Muralist Kent Twitchell Restores East Hollywood Landmark

All my life, while driving, biking or walking along Fountain Avenue, I’ve always seen it:  The image of a mustachioed old man on a wall with wavy, spaghetti-like white hair staring in a gaze towards the east.

Many people have (understandably) mistaken the man for 20th century scientist Albert Einstein. But somehow I’ve always known it wasn’t him, though the real identity of The Man On The Wall still eluded me. Until today.

While headed to a nearby vacuum repair shop, I saw a couple people working on the mural, so I had to talk to them for answers. I not only got my answer, but I got quite a bunch of stories too.

“Are you the artist?” I asked the bearded, grey-haired man pulling out jars of paint from the trunk of his car. “Yes, I am,” he replied, almost matter-of-factly, with a hint of pride yet devoid of pretense.

It turns out during conversation this man was none other than muralist Kent Twitchell, who has emblazoned his iconic imagery on walls around Los Angeles for the past four decades. He painted the towering image of the L.A. Chamber Orchestra overlooking drivers on the Harbor Freeway on a Downtown parking garage, as well as many other murals. By far his most famous work was “The Freeway Lady” mural in Angelino Heights that overlooked the 101 freeway for years (since decimated by tagging, unfortunately). When he mentioned that to me I was about to kneel down and bow to the guy. I almost felt guilty that I hadn’t known his name before, but fortunately his down-to-earth demeanor kept that from being an issue.

The East Hollywood mural on the southwest corner of Kingsley and Fountain avenues smack dab in front of us is actually of actor Strother Martin, best known for this line from the 1967 movie Cool Hand Luke:

Twitchell described Martin as “One of the great character actors of the 1960s” and was such a big fan of Martin, he began to paint the mural in September of 1971 (the mural is two months older than me!).

“I loved Strother Martin, it was the hippie days, I was sympathetic [to his characters],”  Twitchell said.

Eventually, the actor saw the mural and struck up a 9-year friendship with the muralist until Martin’s death in 1980. The actor even posed for a headshot image of himself that was originally painted towards the left of the original mural (since blackened out). I guess you can say mural art was the social networking of the 1970s.
The mural has been restored and repainted over the years, assisted by the Mural Conservancy of Los Angeles. It was originally done with enamel paint and was re-done with acrylics.

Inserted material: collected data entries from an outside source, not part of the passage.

[MACE-MPA-0 (machine-learned potential)] V4FeZn (space group P4/mmm): C44 = 76.83 GPa, VRH Poisson's ratio = 0.350, longitudinal wave velocity of the polycrystalline aggregate = 6.296 km s⁻¹, polycrystalline transverse sound velocity = 3.025 km s⁻¹, Debye characteristic temperature from elastic data = 425.9 K
[r²SCAN+D3(BJ)] SeS2 (space group Pa-3): heat of formation = 0.49 eV per atom
[HSE06+BSE] BeZn3Se4 (space group P-43m), -1.5% uniaxial strain along [001]: 589 nm refractive index with excitonic contributions included = 2.839
[HSE] BaCaAl₄Se₄Te₄ (space group C222), ε_[010] = +0.75%, uniaxial: calculated bandgap energy = 2.86 eV
[GGA-PBEsol] FePt₃ (space group I4/mmm), (001) biaxial strain, ε_∥ = +1.5%, ε_⊥ = 0 (remark: doubtful): MAE (positive for easy axis) = -0.194 meV atom⁻¹, K_u = -2.110 MJ/m³, local orbital moment on the most magnetic species = 0.092 Bohr magnetons [expt.: FePt3 (chemically disordered, Fm-3m): magnetic anisotropy constant 0.006 MJ/m³ (film, uniaxial Ku, disordered by ion irradiation)]
[r²SCAN+D4] InGa₃Al₃As₇ (space group R3m), (0001) biaxial strain, ε_∥ = -2.25%, ε_⊥ = 0: hole effective mass (harmonic mean over directions) = 0.276 m₀, energy difference ΔE with respect to the unstrained lattice = 14.10 meV atom⁻¹, mean biaxial stress (tension positive) = -4.521 GPa
[rSCAN] AgBi₂S₃Cl (space group P2₁/m), (001) plane strained biaxially by -1%: electron band mass = 0.33 m₀
[LAK] ordered W₁.₅Mo₁.₅Pt (space group P4̄m2), (001) plane strained biaxially by +1.2%: calculated bandgap energy = 0.00 eV
[r²SCAN] Ba₂TlPCl₂ (space group P6̄m2), ε_[11̄00] = -1.5%, uniaxial: energy difference ΔE with respect to the unstrained lattice = 0.843 meV atom⁻¹, σ_uniaxial (tensile > 0) = -0.452 GPa
[rVV10] carbon dioxide (space group Pbcn), 6 GPa: electron band mass = 0.87 m₀
[HSE] CsCl-type MnRh, ↑↑↓ (remark: doubtful): E − E(FM start) = -47.27 meV per Mn atom
[HSE06+D3(BJ)] C10H8ClN3 (space group P-1): heat of formation = -0.04 eV per atom
[DFT-LDA] CaMnRuSi₂ (space group I4̄m2), parallel spins: volume per atom = 15.8 A^3/atom
[r²SCAN] In₄Al₂Sb₃As₃ (space group P4̄m2), (001) plane strained biaxially by -2.4%: volume per atom = 29.0 A^3/atom
[DFT-LDA] MgCa (space group Pm3̄m): longitudinal wave velocity of the polycrystalline aggregate = 5.167 km s⁻¹, polycrystalline transverse sound velocity = 2.902 km s⁻¹, Debye characteristic temperature from elastic data = 313.4 K
[r²SCAN] β-cristobalite silicon(IV) oxide (space group I4̄2d), [100]–[001] shear strain: +4.5%: electron band mass = 0.55 m₀ [expt.: SiO2 (amorphous): electron mass 0.5 m_e (film, tunnelling effective mass, thermally grown thin oxide, Fowler-Nordheim tunnelling)]
[TASK] C8H6N2S6 (space group P21/c): electron band mass = 0.81 m₀
[GGA-PBEsol] Sc₄O₃ (space group I4/mmm): volume per atom = 12.5 A^3/atom
[GGA-PBEsol] TiFe₂In (space group P4/mmm): lowest zone-centre optic mode frequency (negative when imaginary) = 117.7 cm⁻¹
[r²SCAN] Hf₂Pd₂GaBi (space group P4̄m2): C33 = 189.1 GPa, C44 = 63.86 GPa, VRH Poisson's ratio = 0.316, longitudinal wave velocity of the polycrystalline aggregate = 4.230 km s⁻¹, polycrystalline transverse sound velocity = 2.193 km s⁻¹, Debye characteristic temperature from elastic data = 266.4 K
[HSE] CeFeGe₂ (space group Cmcm): heat of formation = -0.19 eV per atom
[r²SCAN] AgCu3 (space group Pmmn): calculated bandgap energy = 0.00 eV
[DD-r²SCANH] CSe (space group P2₁3): calculated bandgap energy = 5.75 eV
[optB86b-vdW] PtPd₃P (space group C2/m): calculated bandgap energy = 0.00 eV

Today’s version was last restored circa 2003. This time around, Twitchell and his son Artie are painstakingly restoring the mural back to its original 1970s look, with the help of  a newly-formulated anti-graffiti fluid (a milk-like substance in a plastic jar labeled, “Invisi-Seal Protect”) and gel designed by someone who lives in the same Downtown L.A. apartment building where the artist lives.

“You just put some on, and the graffiti just wipes right off,” said Twitchell.

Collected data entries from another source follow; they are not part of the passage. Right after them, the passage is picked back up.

First-principles data

| crystal | space group | system | method | remark | result |
|---|---|---|---|---|---|
| an isolated pair of neutral Ge and Cd atoms | - | lowest electronic state found | scalar-relativistic r²SCAN | - | gap from the lowest to the next electron configuration found with the atoms 0.3 Å apart 0.26 eV; gap from the lowest to the next electron configuration found with the atoms 0.4 Å apart 0.12 eV; gap from the lowest to the next electron configuration found with the atoms 0.9 Å apart 0.83 eV; gap from the lowest to the next electron configuration found with the atoms 1 Å apart 0.61 eV; gap from the lowest to the next electron configuration found with the atoms 1.1 Å apart 0.12 eV; gap from the lowest to the next electron configuration found with the atoms 1.2 Å apart 0.57 eV |
| the aqueous cleavage of the B-F bond of [B(OH)2F-F]⁻ by OH⁻ | - | 3 further explicit waters, etchant at 1 mol/L, dissociative path | ωB97M-V/C-PCM//B3LYP-D4 | this method missed its lab check; the change with temperature is unreliable; continuum solvation is poor at so high a charge | log₁₀(k_TST/s⁻¹) per bond (80 °C, [etchant] = 1 M) 0.4 |
| a-InGaZnO₄ | - | O atom (neighbours Zn at 2.04 Å (which has 4 O), In at 2.08 Å (5 O), Zn at 2.09 Å (4 O), In at 2.11 Å (5 O); 2.75 Å from the defect) at an O vacancy (charge 0; the missing O was bonded to 2 In and 1 Zn; nearest metals Zn at 1.7 Å, In at 1.8 Å, In at 2.2 Å, Zn at 2.7 Å and Zn at 3.1 Å) | DFT-r2SCAN | such values missed their lab check; a learned potential made the glass | nuclear quadrupole coupling constant C_Q of ¹⁷O -2.25 MHz; asymmetry parameter of the nuclear quadrupole interaction 0.48 |
| aluminum antimonide (AlSb) | F-43m, cubic | APB on (110), offset in-plane from the ideal structure, fixed normal stress giving 3% elongation along the normal, incl. work against it | DFT-r2SCAN | - | excess volume per unit fault area, ΔV/A 0.075 Å |
| gas-phase dissociative ionization e⁻ + ZnMe(tBu) → Zn(tBu) + CH3⁺ + 2 e⁻ | - | - | PBE0-D3(BJ)//ωB97X-D3(BJ) | not checked against measurements | 0 K thermochemical limit for the reaction 12.83 eV |
| hexagonal CdSe | - | gadolinium incorporated on the cadmium sublattice | r²SCAN+rVV10 with HSE06 band edges + a hydrogenic model with r²SCAN's band mass | spin-orbit coupling matters here, and is left out; this method missed its lab check; 4f levels left out | (+1/0) donor level above the valence band 1.57 eV; (+1/0) donor level below the conduction band 0.02 eV |
| clean bixbyite Sc₂O₃(111) | - | reaction Sc(HCOO)* + HCOOH(g) → Sc(HCOO)2* + H* (on O) at a top Sc atom (originally bonded to 5 O), 1.67 nm² supercell | r²SCAN+rVV10 | not checked against measurements; a state may be metastable | ΔE of ligand uptake -1.45 eV |
| free pair of neutral strontium and lanthanum atoms | - | lowest potential curve found, separated-atom asymptote set to zero | scalar-relativistic Hartree-Fock | not checked against measurements | interatomic potential at 0.8 Å 631.0 eV; interatomic potential at 0.9 Å 410.7 eV; interatomic potential at 1 Å 279.1 eV; interatomic potential at 1.1 Å 194.4 eV; interatomic potential at 1.2 Å 137.2 eV; interatomic potential at 1.3 Å 96.57 eV |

The artist said that the anti-graffiti fluid and gel haven’t yet been marketed. Perhaps this might be a successful solution to vandalism and blight one day.

Out of the corner of my eye I spotted a bumper sticker seen through the back window of Twitchell’s car:
No way!!!

I briefly told him about my community organizing activities and that I had designed the bumper sticker. He told me it was given to him by a local businessowner that turned out to be a friend of mine, Mino Jegalian, who is aiming to turn the former Grasshopper Bar on Fountain and Normandie into a combination coffeehouse/beer & wine pub.

“I’ve always considered this neighborhood to be ‘East Hollywood,’” said Twitchell, who was based in Echo Park for most of his career until the 1994 Northridge Earthquake. “This neighborhood has always had a unique character…it’s one of my favorite neighborhoods in L.A.”

Awesome. Likewise, I told him that his Strother Martin mural is a neighborhood landmark, an artistic gem. As we exchanged contact info, he asked me to sign the “I <3 East Hollywood” bumper sticker. I was flattered nevertheless. I should be asking an artist like him to sign something.

As I left him to finish his mural restoration, I reflected on what an awesome moment it was to have a conversation with one of this city’s most renowned and celebrated muralists, especially sharing some of the stories behind his work. Every picture tells a story, the saying goes. But I would hasten to add that every mural tells a thousand more.